To attempt control over the nature and course of one’s emotions is to spit into the wind. Worse, it is a genuine betrayal of the self-evident authenticity of feeling.
This is the triumph of one of Romanticism’s central doctrines long after the movement itself has passed from the scene as a recognizable historical moment.
Our emotions, it would seem, rule us. Costly as the human tragedy of this way of living might be, it claims the merits of an honest, engaged, authentically human honesty.
The apostle Paul would not find this persuasive. Witness one of most quoted aphorisms:
Finally, my brothers and sisters, rejoice in the Lord. To write the same things to you is not troublesome to me, and for you it is a safeguard.
Paul has drunk deeply of the Jewish legacy regarding what it means to be human. Beyond this, he has come under the sway of a Jesus movement whose inspiring leader by all accounts knew a deep and powerful emotional life, yet chose not to embrace its untamed course as a given.
So Paul can urge his readers, without evidence of apology for the notion, to choose to rejoice. The apostle privileges decision over consequence. He dares to find in the new human race that he considers to have been inaugurated in Jesus’ life, death, and resurrection, a mandate for supremacy over despair if not over unhappiness.

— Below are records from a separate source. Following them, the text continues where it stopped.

Calculated properties

SnHgS2 [P-3m1, No. 164] by r²SCAN -> lattice constant a 3.658 Å, lattice constant c 9.222 Å
Ca4Ga2Al [R-3m, No. 166] by r²SCAN -> lattice constant a 5.161 Å, lattice constant c 25.34 Å, density 2.784 g/cm³, mean distance to the nearest neighbour 3.149 Å, shortest distance between two atoms 3.113 Å
CrAl [Fd-3m, No. 227] by r²SCAN -> lattice constant a 6.038 Å
Ba3MgO [Pm-3m, No. 221] by r²SCAN -> lattice constant a 5.590 Å
skippenite (Bi2Se2Te) [R-3m, No. 166], Cl_Se, 1 out of 14 by r2SCAN+D3(BJ) -> lattice constant a 4.270 Å, lattice constant c 29.64 Å, mean distance from the doped site to its 3 nearest neighbours 2.971 Å, change in volume per atom 0.535 %
W9Mo2Si16 [C2, No. 5], middle dopant–dopant configuration by r²SCAN -> lattice constant a 14.00 Å, lattice constant b 8.089 Å, lattice constant c 8.118 Å, shortest distance between the two Mo atoms 2.836 Å
CaFeSbO5 [C2/c, No. 15], Mn_Fe, 1 out of 4 by HSE -> lattice constant a 6.661 Å, lattice constant b 9.229 Å, lattice constant c 7.364 Å, mean distance from the doped site to its 4 nearest neighbours 1.860 Å, change in volume per atom -0.901 %
MnGe2 [I4/mcm, No. 140] by GGA-PBEsol -> lattice constant a 5.852 Å, lattice constant c 4.938 Å
Pb2AsI [R3m, No. 160], Sn_As, 1 out of 7 by r²SCAN -> lattice constant a 4.390 Å, lattice constant c 24.67 Å, mean distance from the doped site to its 6 nearest neighbours 3.088 Å, change in volume per atom 1.124 %
Co2HfSi2 [I4/mmm, No. 139], Ge_Co, 1 out of 10 by r²SCAN -> lattice constant a 3.699 Å, lattice constant c 9.711 Å, mean distance from the doped site to its 4 nearest neighbours 2.389 Å, change in volume per atom 1.675 %
Ra2LaMoO6 [I4/mmm], N substituting for O, 1 in 18 by r²SCAN -> lattice constant a 6.169 Å, lattice constant c 8.680 Å, mean distance from the doped site to its nearest neighbour 1.759 Å, change in volume per atom 0.575 %
thortveitite-type scandium pyrogermanate [C2/m, No. 12], C_Ge, 1 out of 6 by HSE -> lattice constant a 6.480 Å, lattice constant b 8.627 Å, lattice constant c 4.797 Å, mean distance from the doped site to its 4 nearest neighbours 1.410 Å, change in volume per atom -4.412 %
Fe5Co [P4/mmm], Cu substituting for Co, 1 in 4 by GGA-PBEsol -> lattice constant a 2.800 Å, lattice constant c 8.421 Å, mean distance from the doped site to its 8 nearest neighbours 2.439 Å, change in volume per atom 0.075 %
Y2Sc3InN6 [Pmmm] by r²SCAN -> lattice constant a 3.300 Å, lattice constant b 4.667 Å, lattice constant c 9.921 Å
CrCo2Ni9 [P4/mmm] by GGA-PBEsol -> lattice constant a 3.469 Å, lattice constant c 10.45 Å
Al7P2As5 [I-4m2, No. 119], Be_Al (site 2 of 4), 1 out of 14 by r²SCAN -> lattice constant a 3.949 Å, lattice constant c 39.14 Å, mean distance from the doped site to its 4 nearest neighbours 2.267 Å, change in volume per atom -1.752 %
RhAuSn2 [P-3m1, No. 164], Fe_Rh, 1 out of 9 by r²SCAN -> lattice constant a 4.170 Å, lattice constant c 5.490 Å, mean distance from the doped site to its 8 nearest neighbours 2.703 Å, change in volume per atom 0.048 %
nickel selenide [P-3m1, No. 164] by r2SCAN+rVV10 -> lattice constant a 3.726 Å, lattice constant c 6.135 Å, density 6.199 g/cm³, mean distance to the nearest neighbour 2.304 Å, mean spacing of the layers 6.135 Å; vs experiment: NiSe (mäkinenite (γ), R3m): density 7.22 g/cm³ (calculated from X-ray cell)
Sr4As2Te [I4_1/amd, No. 141], Se_As, 1 out of 8 by r²SCAN -> lattice constant a 9.352 Å, lattice constant c 13.29 Å, mean distance from the doped site to its 6 nearest neighbours 3.166 Å, change in volume per atom -0.347 %
Ba2RhCu2 [R-3m], Fe substituting for Cu, 1 in 14 by r²SCAN -> lattice constant a 4.334 Å, lattice constant c 28.25 Å, mean distance from the doped site to its 10 nearest neighbours 2.834 Å, change in volume per atom -0.581 %
AgBrCl [Cm, No. 8] by r2SCAN+D3(BJ) -> lattice constant a 7.333 Å, lattice constant b 3.650 Å, lattice constant c 6.738 Å, density 4.822 g/cm³, mean distance to the nearest neighbour 2.514 Å, β of the conventional cell 121.5 °
AgAuGa2Se4 [I-4, No. 82], Cd_Ag, 1 out of 5 by r²SCAN -> lattice constant a 5.969 Å, lattice constant c 11.24 Å, mean distance from the doped site to its 4 nearest neighbours 2.677 Å, change in volume per atom 1.422 %
BaPtZn [P6_3/mmc, No. 194], Sr_Ba, 1 out of 8 by r²SCAN -> lattice constant a 4.419 Å, lattice constant c 9.137 Å, mean distance from the doped site to its 12 nearest neighbours 3.393 Å, change in volume per atom -1.209 %
CaSc4Se5 [C2/m] by GGA-PBEsol -> lattice constant a 12.86 Å, lattice constant b 3.866 Å, lattice constant c 9.488 Å
Mg3Ag4Al [R-3m] by r²SCAN -> lattice constant a 4.612 Å, lattice constant c 22.66 Å
Gd2Ti2O7 [Fd-3m], P substituting for O (next to 4 Gd), 1 in 28 by GGA-PBEsol -> lattice constant a 10.36 Å, mean distance from the doped site to its 4 nearest neighbours 2.614 Å, change in volume per atom 6.898 %
Pd4Ag [C2/m, No. 12] by r²SCAN -> lattice constant a 4.837 Å, lattice constant b 13.95 Å, lattice constant c 2.778 Å
Sc6ZnGeN8 [P-42m], P substituting for N (next to 1 Ge and 3 Sc), 1 in 16 by HSE -> lattice constant a 4.906 Å, lattice constant c 9.421 Å, mean distance from the doped site to its 4 nearest neighbours 2.403 Å, change in volume per atom 3.528 %
BaRhIrSn2 [I-4m2, No. 119], Sr_Ba, 1 out of 5 by r²SCAN -> lattice constant a 4.477 Å, lattice constant c 11.90 Å, mean distance from the doped site to its 16 nearest neighbours 3.634 Å, change in volume per atom -1.485 %
Ir3Cu [P4/mmm, No. 123], Rh_Ir (next to 12 Ir), 4.17% Rh substitution by r²SCAN -> lattice constant a 2.715 Å, lattice constant c 7.378 Å, mean distance from the doped site to its 12 nearest neighbours 2.691 Å, change in volume per atom -0.119 %
YAg8Al4 [C2/m, No. 12], In_Al, 1 out of 8 by GGA-PBEsol -> lattice constant a 10.66 Å, lattice constant b 9.204 Å, lattice constant c 5.345 Å, mean distance from the doped site to its 10 nearest neighbours 2.792 Å, change in volume per atom 1.745 %
Ba2GaSn6 [Fm-3m], Ge substituting for Ga, 1 in 4 by r²SCAN -> lattice constant a 10.39 Å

He believes that his fellow Christian believers can choose to rejoice, indeed that a kind of Christian duty urges this choice upon them as a credible responsibility.
This writer finds in the discipline of expressing gratitude to his Creator with each morning’s first waking thought a powerful leverage over the heart’s tendency to interpret weariness as despair and challenge as misery.
It is a decision in favor of reality, not a psychological technique employed to fend it off. For the apostle, such a determination made ‘in the Lord’ recognizes a kind of dominical sovereignty over the soul’s darkest instincts and least helpful broodings.
This he chooses to celebrate, to advocate, even to command. He finds no burden in repeating such an odd, non-Romantic mandate, as though those most married to the primacy of uncommanded feeling were after all not the splendid advocates of sincerity whom we foolishly consider them to be.
Reality is solid after all. Our hearts are malleable and capable of apprehending it via the proper disciplines. Something in that reality, seen as it ought to be seen, properly elicits joy. Imagine.